What else have we noticed about Buenos Aries
* the women are far more attractive than the men who on the whole seem
to be punching above their weight (and let me tell you some of them are carrying some weight)
* putting blonde tips in dark hair is the way to go and you must carry a Gucci style handbag with you wherever you go even if it’s to the swimming pool.
* the city isn’t the most attractive one we’ve visited. It has a multitude of styles of architecture brought together from the Spanish, Italian and Latin cultures. These seem to mash together rather than blend together and what you have is a city that on the whole is lacking in coherence, colour and style.
* there are some beautiful parks in BA that dot across the landscapes. Like our Botanic gardens these appear to be well kept and seen as a sanctuary from city life
* Evita is everywhere. Buildings, museums, cemeteries, statues. Seems
that she is still seen as the advocate for the poor and revered in Argentine history.
* there seems to be a lot of jobs for people that involve “hanging around”.
Even the police patrolling the “beat” seem to just stand at street corners and watch the world go by. This is possibly due to the fact that there are 3 million people living in BA and another three million who come to work here.
Therefore there needs to be enough employment for them even if that means people aren’t paid highly.
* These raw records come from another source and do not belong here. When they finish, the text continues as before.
First-principles data

We ran r²SCAN+rVV10 on Al3CuPd2 in P4/mmm and found that its N(E) within ~0.2 eV of EF is 0.254 states/eV per atom.

When LuTiAl6 in P-6m2 is calculated with HSE06, the N(E) within ~0.2 eV of EF is 0.325 states/eV per atom.

We ran LDA+SOC on Co2Pt2CuAl in P4mm and found that its N(E) within ~0.2 eV of EF is 0.907 states/eV per atom, its largest local magnetic moment (spin contribution) is 1.797 μB and its largest single-atom μ_orb (magnitude) is 0.080 μB.

We ran LDA (VWN) on Ir5Ta in Cmmm ((001) plane strained biaxially by +1.5%, remaining dimensions unchanged) and found that its N(E) within ~0.2 eV of EF is 0.652 states/eV per atom.

We ran rVV10 on Ta6O in C2/m (+2.4% biaxial strain in the (001) plane) and found that its N(E) within ~0.2 eV of EF is 0.518 states/eV per atom.

We ran PBEsol on K3O4F in I4/mmm and found that its N(E) within ~0.2 eV of EF is 1.217 states/eV per atom.

We ran rev-vdW-DF2 on ordered Ti0.5Zr0.5B in Amm2 and found that its N(E) within ~0.2 eV of EF is 0.705 states/eV per atom and its average electron speed at the Fermi level is 3.140 10⁵ m/s.

We ran HSE06 on AlZnMoTi in Pmmm (using the TiMoAuAl cell parameters) and found that its N(E) within ~0.2 eV of EF is 0.314 states/eV per atom and its average electron speed at the Fermi level is 5.776 10⁵ m/s.

When Y2C in Cmcm is calculated with PBEsol, the N(E) within ~0.2 eV of EF is 0.931 states/eV per atom and the total-energy difference E − E_R-3m is 88.07 meV/atom.

We ran r²SCAN on Zr2N2Te in P6_3/mmc ((0001) biaxial strain, ε = -2%) and found that its N(E) within ~0.2 eV of EF is 0.105 states/eV per atom, its strain energy per atom is 13.08 meV/atom and its mean in-plane stress (negative in compression) is -6.441 GPa.

We ran HSEsol on TaGe2 in P6222 (+0.75% shear strain between [0001] and [1-100]) and found that its N(E) within ~0.2 eV of EF is 0.306 states/eV per atom, its strain energy per atom is 0.339 meV/atom and its shearing stress (τ) is 0.923 GPa.

We ran PBEsol on Ag4PdY in R3m and found that its N(E) within ~0.2 eV of EF is 0.532 states/eV per atom, its isotropic shear modulus μ (Hill approximation) is 41.34 GPa, its polycrystalline Young's modulus (Hill) is 110.7 GPa, its elastic tensor component C11 is 174.2 GPa, its elastic tensor component C12 is 92.91 GPa and its elastic tensor component C13 is 79.07 GPa.

We ran optB88-vdW on GaFe5 in C2/m and found that its N(E) within ~0.2 eV of EF is 0.623 states/eV per atom, its spin polarization near EF is 3.05 % and its largest local magnetic moment (spin contribution) is 2.291 μB.

When InNiAu2 in I-4m2 (using the Au2AgIn cell parameters) is calculated with PBEsol, the N(E) within ~0.2 eV of EF is 0.493 states/eV per atom, the average electron speed at the Fermi level is 6.431 10⁵ m/s, the largest local magnetic moment (spin contribution) is 0.000 μB, the ħω_p (directional average) is 5.738 eV, the ħω_p,ab is 5.117 eV and the unscreened plasma frequency along c is 6.811 eV.

We ran AM05 on V4WNb in F-43m (using the MnWV4 cell parameters) and found that its N(E) within ~0.2 eV of EF is 0.496 states/eV per atom.

When Ir2Ta in Cmcm is calculated with LDA (VWN)+SOC, the N(E) within ~0.2 eV of EF is 0.736 states/eV per atom.

We ran HSE06 on ordered Ti0.75Zr0.25 in P-6m2 and found that its N(E) within ~0.2 eV of EF is 0.544 states/eV per atom and its average electron speed at the Fermi level is 3.842 10⁵ m/s.

We ran PBEsol on MAX-phase V2CGe and found that its N(E) within ~0.2 eV of EF is 0.657 states/eV per atom.

When PtV2S4Se2 in P3m1 (using the Sn2PtS4Se2 cell parameters) is calculated with r²SCAN+D3(BJ), the N(E) within ~0.2 eV of EF is 0.539 states/eV per atom, the spin polarization near EF is 80.11 % and the largest local magnetic moment (spin contribution) is 1.495 μB.

We ran vdW-DF-cx on NiPtIr2 in I-4m2 and found that its N(E) within ~0.2 eV of EF is 1.175 states/eV per atom and its average electron speed at the Fermi level is 3.413 10⁵ m/s.

We ran HSE06 on NbW4 in I4/mmm and found that its N(E) within ~0.2 eV of EF is 0.269 states/eV per atom.

When PdTe2 in Pnnm (on the lattice of NiTe2) is calculated with r²SCAN, the N(E) within ~0.2 eV of EF is 0.502 states/eV per atom.

When AuCaSi in Pmma is calculated with optPBE-vdW (remark: doubtful), the N(E) within ~0.2 eV of EF is 0.302 states/eV per atom.

When CoCu8 in I4/mmm is calculated with r²SCAN, the N(E) within ~0.2 eV of EF is 0.336 states/eV per atom, the spin polarization near EF is -9.48 % and the largest local magnetic moment (spin contribution) is 1.861 μB.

* The push is also on for the US dollar to be used by tourists as the inflation rate is quite high and the locals feel that they lose money when working with Argentinian pesos. We didn’t bring American money but now wish that we had brought some as there is much better bargaining power (much as there was when travelling in Bali). One
would think that the US dollar is only going to become more desirable given the 30% inflation in the country.